_REQUIRED WORK_
Quote exactly and only this range of lines in the data below: the line that holds "Li 0.05 -3.596 14.152" to the line that holds "Al -2.001 -6.633 18.909", both included.

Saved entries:
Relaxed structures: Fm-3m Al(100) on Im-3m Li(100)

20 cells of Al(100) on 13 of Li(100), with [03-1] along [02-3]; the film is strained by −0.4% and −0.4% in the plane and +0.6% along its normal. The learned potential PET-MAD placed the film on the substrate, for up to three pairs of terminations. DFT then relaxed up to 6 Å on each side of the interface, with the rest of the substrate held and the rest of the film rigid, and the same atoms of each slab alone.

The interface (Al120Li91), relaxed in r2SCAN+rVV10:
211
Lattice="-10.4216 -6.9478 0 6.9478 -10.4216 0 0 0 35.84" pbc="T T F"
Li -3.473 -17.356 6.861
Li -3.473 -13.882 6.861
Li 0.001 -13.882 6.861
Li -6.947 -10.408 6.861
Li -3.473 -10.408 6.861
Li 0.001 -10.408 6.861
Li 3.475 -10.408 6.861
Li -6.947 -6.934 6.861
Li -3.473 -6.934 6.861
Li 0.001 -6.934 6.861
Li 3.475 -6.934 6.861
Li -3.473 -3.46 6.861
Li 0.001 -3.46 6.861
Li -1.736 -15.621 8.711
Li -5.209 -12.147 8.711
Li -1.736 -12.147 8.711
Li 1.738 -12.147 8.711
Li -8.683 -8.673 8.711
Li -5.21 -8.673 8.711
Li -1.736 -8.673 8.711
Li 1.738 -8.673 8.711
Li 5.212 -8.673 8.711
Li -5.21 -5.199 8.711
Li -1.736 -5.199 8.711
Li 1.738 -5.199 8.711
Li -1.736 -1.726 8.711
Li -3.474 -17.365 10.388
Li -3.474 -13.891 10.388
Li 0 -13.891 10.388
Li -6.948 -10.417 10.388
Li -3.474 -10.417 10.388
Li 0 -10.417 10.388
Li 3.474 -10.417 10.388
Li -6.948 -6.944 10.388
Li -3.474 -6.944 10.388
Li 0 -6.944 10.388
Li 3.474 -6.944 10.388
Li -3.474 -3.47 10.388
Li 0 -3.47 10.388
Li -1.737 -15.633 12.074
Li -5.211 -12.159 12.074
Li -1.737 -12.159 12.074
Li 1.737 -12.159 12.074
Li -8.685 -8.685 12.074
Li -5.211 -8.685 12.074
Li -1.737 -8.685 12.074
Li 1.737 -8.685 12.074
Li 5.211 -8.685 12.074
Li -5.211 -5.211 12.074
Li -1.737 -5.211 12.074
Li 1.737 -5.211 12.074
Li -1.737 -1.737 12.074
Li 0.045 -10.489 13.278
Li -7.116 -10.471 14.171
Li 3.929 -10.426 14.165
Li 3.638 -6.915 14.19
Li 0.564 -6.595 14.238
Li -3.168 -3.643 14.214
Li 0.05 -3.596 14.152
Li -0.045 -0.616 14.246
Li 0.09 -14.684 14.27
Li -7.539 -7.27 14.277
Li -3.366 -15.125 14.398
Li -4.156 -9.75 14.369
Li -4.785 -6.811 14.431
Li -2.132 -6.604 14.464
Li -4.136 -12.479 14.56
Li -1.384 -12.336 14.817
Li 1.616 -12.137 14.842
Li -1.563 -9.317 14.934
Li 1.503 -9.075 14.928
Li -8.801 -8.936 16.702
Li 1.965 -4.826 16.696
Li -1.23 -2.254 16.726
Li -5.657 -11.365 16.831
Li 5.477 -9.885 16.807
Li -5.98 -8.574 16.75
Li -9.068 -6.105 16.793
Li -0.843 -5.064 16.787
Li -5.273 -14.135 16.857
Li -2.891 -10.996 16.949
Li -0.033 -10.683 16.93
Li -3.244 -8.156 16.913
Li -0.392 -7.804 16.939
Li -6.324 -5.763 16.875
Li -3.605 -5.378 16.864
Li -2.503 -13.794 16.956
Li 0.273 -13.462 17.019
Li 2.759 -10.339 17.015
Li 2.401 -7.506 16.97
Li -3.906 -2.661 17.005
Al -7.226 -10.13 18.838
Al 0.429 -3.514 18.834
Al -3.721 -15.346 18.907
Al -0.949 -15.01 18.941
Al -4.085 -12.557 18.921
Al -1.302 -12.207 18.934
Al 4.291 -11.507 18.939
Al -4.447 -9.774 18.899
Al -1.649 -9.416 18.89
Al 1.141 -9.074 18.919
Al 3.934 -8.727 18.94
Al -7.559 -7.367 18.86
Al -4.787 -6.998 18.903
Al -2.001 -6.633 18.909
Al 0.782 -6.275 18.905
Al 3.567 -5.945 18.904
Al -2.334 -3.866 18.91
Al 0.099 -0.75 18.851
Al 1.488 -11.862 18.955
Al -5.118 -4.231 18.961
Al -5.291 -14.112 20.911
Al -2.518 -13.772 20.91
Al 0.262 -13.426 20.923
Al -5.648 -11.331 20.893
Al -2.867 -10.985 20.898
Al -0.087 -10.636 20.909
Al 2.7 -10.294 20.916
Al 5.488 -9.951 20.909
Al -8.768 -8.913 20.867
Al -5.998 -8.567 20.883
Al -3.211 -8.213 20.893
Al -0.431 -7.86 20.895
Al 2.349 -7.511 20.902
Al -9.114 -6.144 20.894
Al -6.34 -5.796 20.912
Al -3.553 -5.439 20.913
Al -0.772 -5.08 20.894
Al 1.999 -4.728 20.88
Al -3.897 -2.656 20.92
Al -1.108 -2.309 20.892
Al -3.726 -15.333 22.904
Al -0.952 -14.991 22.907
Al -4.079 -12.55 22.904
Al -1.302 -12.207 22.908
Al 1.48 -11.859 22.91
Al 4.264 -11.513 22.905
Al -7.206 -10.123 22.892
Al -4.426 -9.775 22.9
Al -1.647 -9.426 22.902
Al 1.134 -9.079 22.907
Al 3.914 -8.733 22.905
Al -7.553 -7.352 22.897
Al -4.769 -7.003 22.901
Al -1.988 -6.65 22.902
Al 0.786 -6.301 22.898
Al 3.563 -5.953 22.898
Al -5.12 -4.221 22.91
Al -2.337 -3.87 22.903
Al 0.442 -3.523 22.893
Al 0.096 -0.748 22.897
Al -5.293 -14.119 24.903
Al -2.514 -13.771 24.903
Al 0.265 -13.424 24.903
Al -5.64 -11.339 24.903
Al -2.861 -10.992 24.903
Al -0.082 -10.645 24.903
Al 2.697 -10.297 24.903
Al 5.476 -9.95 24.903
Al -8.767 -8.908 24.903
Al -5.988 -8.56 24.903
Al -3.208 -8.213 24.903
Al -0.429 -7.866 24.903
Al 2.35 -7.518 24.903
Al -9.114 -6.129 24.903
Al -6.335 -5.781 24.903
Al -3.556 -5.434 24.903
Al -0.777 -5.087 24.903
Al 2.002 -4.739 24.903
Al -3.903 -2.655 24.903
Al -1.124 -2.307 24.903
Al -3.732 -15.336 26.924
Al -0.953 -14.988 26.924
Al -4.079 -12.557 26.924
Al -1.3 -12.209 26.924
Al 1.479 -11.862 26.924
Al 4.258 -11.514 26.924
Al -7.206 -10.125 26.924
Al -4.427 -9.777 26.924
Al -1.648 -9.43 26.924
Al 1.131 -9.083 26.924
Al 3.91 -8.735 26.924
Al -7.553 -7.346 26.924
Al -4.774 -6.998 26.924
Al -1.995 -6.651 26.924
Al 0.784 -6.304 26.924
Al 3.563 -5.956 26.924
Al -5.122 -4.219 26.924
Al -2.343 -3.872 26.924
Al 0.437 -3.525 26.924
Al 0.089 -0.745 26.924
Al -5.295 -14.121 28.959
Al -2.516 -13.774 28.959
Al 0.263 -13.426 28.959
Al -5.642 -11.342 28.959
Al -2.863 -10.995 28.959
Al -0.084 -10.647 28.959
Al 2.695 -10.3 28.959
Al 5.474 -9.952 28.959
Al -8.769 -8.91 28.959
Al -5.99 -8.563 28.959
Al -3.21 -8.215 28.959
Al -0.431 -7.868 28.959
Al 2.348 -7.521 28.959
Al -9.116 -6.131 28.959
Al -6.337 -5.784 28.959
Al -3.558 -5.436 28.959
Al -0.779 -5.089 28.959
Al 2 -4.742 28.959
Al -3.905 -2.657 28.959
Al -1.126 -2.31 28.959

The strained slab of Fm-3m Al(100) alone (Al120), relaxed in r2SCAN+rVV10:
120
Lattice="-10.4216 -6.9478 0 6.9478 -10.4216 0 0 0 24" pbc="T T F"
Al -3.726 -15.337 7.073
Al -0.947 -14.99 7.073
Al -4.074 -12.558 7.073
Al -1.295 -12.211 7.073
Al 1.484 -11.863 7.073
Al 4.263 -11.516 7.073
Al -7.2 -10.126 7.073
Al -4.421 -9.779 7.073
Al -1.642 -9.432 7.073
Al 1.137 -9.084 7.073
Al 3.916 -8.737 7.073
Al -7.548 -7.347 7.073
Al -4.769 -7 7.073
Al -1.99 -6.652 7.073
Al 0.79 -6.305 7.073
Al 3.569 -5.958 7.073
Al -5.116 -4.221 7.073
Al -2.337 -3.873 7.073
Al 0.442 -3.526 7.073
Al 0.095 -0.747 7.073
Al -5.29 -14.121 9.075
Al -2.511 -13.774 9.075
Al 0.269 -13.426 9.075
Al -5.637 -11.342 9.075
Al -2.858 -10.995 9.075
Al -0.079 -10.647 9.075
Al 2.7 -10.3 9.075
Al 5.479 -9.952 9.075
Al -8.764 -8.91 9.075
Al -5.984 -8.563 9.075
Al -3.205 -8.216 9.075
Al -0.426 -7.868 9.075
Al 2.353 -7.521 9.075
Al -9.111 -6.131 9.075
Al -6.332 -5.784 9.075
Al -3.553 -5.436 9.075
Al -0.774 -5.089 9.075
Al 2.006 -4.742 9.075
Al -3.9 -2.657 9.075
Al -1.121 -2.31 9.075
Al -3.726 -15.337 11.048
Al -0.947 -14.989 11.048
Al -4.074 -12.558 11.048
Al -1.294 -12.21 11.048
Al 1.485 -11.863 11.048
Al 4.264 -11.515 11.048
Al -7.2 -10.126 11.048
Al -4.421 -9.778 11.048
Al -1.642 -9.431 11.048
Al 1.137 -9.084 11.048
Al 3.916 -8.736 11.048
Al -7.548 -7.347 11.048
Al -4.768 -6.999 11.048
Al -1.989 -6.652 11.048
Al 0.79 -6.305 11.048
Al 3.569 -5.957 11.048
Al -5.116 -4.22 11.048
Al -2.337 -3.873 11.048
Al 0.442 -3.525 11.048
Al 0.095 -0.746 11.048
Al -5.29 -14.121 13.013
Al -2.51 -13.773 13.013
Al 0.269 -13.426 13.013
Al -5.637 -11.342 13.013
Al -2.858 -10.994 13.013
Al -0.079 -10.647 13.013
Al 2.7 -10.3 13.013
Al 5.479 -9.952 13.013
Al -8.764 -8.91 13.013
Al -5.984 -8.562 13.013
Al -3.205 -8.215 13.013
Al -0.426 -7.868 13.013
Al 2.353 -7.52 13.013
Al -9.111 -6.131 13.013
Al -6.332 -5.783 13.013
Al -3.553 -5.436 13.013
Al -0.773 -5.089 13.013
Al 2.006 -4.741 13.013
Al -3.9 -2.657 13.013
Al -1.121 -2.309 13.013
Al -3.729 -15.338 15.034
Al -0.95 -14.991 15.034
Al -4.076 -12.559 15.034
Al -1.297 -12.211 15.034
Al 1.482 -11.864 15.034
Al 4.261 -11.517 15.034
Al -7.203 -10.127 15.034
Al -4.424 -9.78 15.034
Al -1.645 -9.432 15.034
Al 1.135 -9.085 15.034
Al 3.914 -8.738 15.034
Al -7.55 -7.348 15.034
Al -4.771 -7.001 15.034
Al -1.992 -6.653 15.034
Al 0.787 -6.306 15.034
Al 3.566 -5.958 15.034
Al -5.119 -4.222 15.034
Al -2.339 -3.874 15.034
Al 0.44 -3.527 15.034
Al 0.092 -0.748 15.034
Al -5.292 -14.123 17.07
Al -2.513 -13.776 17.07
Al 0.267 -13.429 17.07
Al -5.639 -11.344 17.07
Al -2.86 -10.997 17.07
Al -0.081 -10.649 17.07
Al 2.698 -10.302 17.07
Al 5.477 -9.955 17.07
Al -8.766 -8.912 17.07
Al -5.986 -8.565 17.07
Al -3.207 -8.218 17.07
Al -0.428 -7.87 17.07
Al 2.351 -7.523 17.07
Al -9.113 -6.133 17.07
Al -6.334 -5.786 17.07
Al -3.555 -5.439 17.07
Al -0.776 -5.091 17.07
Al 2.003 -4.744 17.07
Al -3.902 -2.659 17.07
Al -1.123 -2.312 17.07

* * *

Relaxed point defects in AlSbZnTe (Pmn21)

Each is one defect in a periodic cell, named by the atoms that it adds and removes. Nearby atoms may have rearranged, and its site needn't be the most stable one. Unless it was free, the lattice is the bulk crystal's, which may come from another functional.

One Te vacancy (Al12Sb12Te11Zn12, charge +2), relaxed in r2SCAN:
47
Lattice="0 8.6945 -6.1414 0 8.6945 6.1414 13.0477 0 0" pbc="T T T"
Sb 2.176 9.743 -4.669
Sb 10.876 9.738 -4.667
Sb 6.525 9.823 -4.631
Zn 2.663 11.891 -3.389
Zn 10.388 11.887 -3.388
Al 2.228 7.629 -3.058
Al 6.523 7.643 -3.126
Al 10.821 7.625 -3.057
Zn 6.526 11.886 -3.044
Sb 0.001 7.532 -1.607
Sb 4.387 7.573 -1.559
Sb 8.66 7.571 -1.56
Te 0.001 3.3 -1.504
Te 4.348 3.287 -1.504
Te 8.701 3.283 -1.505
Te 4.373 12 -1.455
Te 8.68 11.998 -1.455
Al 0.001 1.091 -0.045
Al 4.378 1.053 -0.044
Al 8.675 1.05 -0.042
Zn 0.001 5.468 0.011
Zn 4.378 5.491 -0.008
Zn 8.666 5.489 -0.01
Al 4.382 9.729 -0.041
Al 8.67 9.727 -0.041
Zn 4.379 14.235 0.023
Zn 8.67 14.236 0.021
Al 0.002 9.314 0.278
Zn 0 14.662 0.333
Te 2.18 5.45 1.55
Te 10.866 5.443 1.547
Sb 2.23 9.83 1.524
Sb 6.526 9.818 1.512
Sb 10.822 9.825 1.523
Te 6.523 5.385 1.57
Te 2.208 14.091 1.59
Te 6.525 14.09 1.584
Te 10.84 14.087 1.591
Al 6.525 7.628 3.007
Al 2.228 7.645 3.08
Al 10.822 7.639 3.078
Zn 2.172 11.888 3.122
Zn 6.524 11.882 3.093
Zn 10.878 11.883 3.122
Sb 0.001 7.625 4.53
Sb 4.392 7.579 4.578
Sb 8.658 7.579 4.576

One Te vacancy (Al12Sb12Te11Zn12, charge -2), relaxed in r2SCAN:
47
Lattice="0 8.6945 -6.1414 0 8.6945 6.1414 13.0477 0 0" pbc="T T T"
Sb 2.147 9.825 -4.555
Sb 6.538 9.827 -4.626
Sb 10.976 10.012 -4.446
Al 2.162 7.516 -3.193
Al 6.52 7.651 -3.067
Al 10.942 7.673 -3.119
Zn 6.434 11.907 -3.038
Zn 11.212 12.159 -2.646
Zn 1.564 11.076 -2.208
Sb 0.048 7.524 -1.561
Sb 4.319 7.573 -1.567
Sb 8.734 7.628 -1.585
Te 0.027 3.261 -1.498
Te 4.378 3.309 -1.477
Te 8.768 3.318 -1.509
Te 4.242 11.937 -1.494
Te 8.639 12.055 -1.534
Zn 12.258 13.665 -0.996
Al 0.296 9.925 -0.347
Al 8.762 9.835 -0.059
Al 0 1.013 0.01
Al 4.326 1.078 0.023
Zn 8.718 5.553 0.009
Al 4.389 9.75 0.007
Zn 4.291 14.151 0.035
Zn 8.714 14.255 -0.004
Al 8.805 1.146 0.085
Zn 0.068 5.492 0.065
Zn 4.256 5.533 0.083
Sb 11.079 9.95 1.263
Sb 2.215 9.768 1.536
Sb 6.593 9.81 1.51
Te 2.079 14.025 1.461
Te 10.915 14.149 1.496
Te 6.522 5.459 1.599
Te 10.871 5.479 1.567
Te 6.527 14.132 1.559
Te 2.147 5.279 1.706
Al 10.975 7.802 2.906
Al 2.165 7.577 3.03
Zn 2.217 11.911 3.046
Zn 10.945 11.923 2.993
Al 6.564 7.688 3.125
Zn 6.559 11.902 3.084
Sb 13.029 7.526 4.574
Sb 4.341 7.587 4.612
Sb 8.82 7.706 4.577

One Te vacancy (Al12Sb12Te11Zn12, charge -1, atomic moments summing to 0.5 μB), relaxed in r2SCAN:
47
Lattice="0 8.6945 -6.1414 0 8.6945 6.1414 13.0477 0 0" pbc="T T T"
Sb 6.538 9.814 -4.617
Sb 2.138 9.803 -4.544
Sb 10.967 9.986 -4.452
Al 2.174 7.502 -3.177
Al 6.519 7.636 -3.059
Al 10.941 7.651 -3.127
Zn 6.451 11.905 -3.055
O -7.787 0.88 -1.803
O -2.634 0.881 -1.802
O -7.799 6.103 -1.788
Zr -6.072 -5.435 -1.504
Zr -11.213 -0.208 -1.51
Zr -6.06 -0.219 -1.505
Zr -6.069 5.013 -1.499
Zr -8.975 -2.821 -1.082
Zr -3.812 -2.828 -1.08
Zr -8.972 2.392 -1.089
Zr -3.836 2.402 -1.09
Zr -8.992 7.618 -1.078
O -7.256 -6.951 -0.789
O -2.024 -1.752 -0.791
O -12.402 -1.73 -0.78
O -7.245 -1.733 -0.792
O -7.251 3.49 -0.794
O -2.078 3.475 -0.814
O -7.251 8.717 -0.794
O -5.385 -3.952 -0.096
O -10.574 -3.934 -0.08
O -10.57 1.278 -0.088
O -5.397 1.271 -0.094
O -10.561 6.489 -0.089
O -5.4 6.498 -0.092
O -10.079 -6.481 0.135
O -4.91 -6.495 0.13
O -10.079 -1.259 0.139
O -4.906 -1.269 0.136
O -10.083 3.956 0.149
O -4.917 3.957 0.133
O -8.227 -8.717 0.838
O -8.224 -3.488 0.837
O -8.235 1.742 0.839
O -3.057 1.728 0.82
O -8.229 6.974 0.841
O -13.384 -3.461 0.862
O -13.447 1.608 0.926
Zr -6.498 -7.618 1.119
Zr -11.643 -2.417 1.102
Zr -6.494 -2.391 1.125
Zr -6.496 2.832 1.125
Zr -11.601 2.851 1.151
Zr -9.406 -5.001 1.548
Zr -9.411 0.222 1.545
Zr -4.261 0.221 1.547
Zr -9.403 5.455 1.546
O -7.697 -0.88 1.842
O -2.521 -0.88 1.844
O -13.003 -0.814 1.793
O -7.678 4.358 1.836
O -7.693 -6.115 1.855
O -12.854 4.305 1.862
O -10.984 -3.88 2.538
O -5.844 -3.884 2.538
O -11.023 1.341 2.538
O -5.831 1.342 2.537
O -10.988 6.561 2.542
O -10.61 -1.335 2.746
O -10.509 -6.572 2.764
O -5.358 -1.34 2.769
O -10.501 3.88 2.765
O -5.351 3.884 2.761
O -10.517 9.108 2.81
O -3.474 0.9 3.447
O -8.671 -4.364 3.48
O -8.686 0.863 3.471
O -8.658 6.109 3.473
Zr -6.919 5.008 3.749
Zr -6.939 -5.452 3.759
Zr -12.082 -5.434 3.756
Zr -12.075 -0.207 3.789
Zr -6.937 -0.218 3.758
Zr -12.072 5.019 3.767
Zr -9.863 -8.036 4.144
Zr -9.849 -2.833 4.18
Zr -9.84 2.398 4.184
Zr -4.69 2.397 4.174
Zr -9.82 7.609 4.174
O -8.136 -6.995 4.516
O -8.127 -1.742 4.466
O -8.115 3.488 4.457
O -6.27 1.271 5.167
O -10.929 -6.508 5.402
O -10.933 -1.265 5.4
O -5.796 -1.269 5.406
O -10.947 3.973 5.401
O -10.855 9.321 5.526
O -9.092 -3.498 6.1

...

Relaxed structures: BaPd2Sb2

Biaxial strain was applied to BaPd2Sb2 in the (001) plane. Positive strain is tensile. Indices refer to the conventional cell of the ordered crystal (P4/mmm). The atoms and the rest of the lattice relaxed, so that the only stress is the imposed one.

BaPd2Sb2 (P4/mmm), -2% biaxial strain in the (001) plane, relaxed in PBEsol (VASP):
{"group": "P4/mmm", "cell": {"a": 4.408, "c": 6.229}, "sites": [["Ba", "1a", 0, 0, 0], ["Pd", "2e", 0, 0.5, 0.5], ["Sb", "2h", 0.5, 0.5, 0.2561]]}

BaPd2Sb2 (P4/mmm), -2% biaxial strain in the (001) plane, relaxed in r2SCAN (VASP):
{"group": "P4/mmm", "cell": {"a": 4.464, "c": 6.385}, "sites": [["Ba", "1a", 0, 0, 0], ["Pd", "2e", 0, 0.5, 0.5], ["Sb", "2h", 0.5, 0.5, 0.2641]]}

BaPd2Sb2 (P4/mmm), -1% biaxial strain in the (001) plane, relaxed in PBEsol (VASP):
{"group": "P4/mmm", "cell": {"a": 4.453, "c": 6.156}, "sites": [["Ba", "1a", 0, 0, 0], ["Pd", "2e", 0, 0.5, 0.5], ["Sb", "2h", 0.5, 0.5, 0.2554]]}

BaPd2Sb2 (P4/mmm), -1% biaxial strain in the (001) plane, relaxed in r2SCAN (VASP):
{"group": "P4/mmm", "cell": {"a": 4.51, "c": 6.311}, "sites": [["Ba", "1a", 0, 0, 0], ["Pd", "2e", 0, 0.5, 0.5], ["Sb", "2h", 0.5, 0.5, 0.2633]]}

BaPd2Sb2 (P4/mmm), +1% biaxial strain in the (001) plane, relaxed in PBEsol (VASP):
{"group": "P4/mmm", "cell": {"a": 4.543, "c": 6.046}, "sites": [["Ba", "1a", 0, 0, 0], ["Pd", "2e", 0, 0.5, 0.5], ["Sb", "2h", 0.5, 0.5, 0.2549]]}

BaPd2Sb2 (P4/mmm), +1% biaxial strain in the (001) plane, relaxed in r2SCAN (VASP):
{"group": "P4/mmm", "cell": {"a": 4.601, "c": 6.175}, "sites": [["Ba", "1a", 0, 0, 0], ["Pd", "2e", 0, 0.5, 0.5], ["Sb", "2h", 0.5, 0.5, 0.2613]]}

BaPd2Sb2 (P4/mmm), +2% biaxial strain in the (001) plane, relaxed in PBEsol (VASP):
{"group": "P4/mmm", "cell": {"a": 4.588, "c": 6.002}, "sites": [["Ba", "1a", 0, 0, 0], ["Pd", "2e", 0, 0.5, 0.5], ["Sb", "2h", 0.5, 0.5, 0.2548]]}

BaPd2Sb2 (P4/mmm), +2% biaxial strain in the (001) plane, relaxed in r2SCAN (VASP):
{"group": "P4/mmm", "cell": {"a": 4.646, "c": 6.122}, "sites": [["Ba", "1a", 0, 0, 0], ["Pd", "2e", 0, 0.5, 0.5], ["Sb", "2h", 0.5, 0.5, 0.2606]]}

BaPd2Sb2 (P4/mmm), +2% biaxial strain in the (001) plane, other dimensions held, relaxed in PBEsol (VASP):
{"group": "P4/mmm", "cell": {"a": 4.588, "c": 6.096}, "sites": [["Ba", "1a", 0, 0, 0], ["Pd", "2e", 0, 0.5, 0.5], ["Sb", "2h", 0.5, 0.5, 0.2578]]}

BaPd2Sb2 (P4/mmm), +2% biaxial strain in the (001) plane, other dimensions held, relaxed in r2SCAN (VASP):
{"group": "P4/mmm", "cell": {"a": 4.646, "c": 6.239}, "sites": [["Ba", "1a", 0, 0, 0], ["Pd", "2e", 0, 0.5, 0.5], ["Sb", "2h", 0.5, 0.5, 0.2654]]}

_EXPECTED ANSWER_
Li 0.05 -3.596 14.152
Li -0.045 -0.616 14.246
Li 0.09 -14.684 14.27
Li -7.539 -7.27 14.277
Li -3.366 -15.125 14.398
Li -4.156 -9.75 14.369
Li -4.785 -6.811 14.431
Li -2.132 -6.604 14.464
Li -4.136 -12.479 14.56
Li -1.384 -12.336 14.817
Li 1.616 -12.137 14.842
Li -1.563 -9.317 14.934
Li 1.503 -9.075 14.928
Li -8.801 -8.936 16.702
Li 1.965 -4.826 16.696
Li -1.23 -2.254 16.726
Li -5.657 -11.365 16.831
Li 5.477 -9.885 16.807
Li -5.98 -8.574 16.75
Li -9.068 -6.105 16.793
Li -0.843 -5.064 16.787
Li -5.273 -14.135 16.857
Li -2.891 -10.996 16.949
Li -0.033 -10.683 16.93
Li -3.244 -8.156 16.913
Li -0.392 -7.804 16.939
Li -6.324 -5.763 16.875
Li -3.605 -5.378 16.864
Li -2.503 -13.794 16.956
Li 0.273 -13.462 17.019
Li 2.759 -10.339 17.015
Li 2.401 -7.506 16.97
Li -3.906 -2.661 17.005
Al -7.226 -10.13 18.838
Al 0.429 -3.514 18.834
Al -3.721 -15.346 18.907
Al -0.949 -15.01 18.941
Al -4.085 -12.557 18.921
Al -1.302 -12.207 18.934
Al 4.291 -11.507 18.939
Al -4.447 -9.774 18.899
Al -1.649 -9.416 18.89
Al 1.141 -9.074 18.919
Al 3.934 -8.727 18.94
Al -7.559 -7.367 18.86
Al -4.787 -6.998 18.903
Al -2.001 -6.633 18.909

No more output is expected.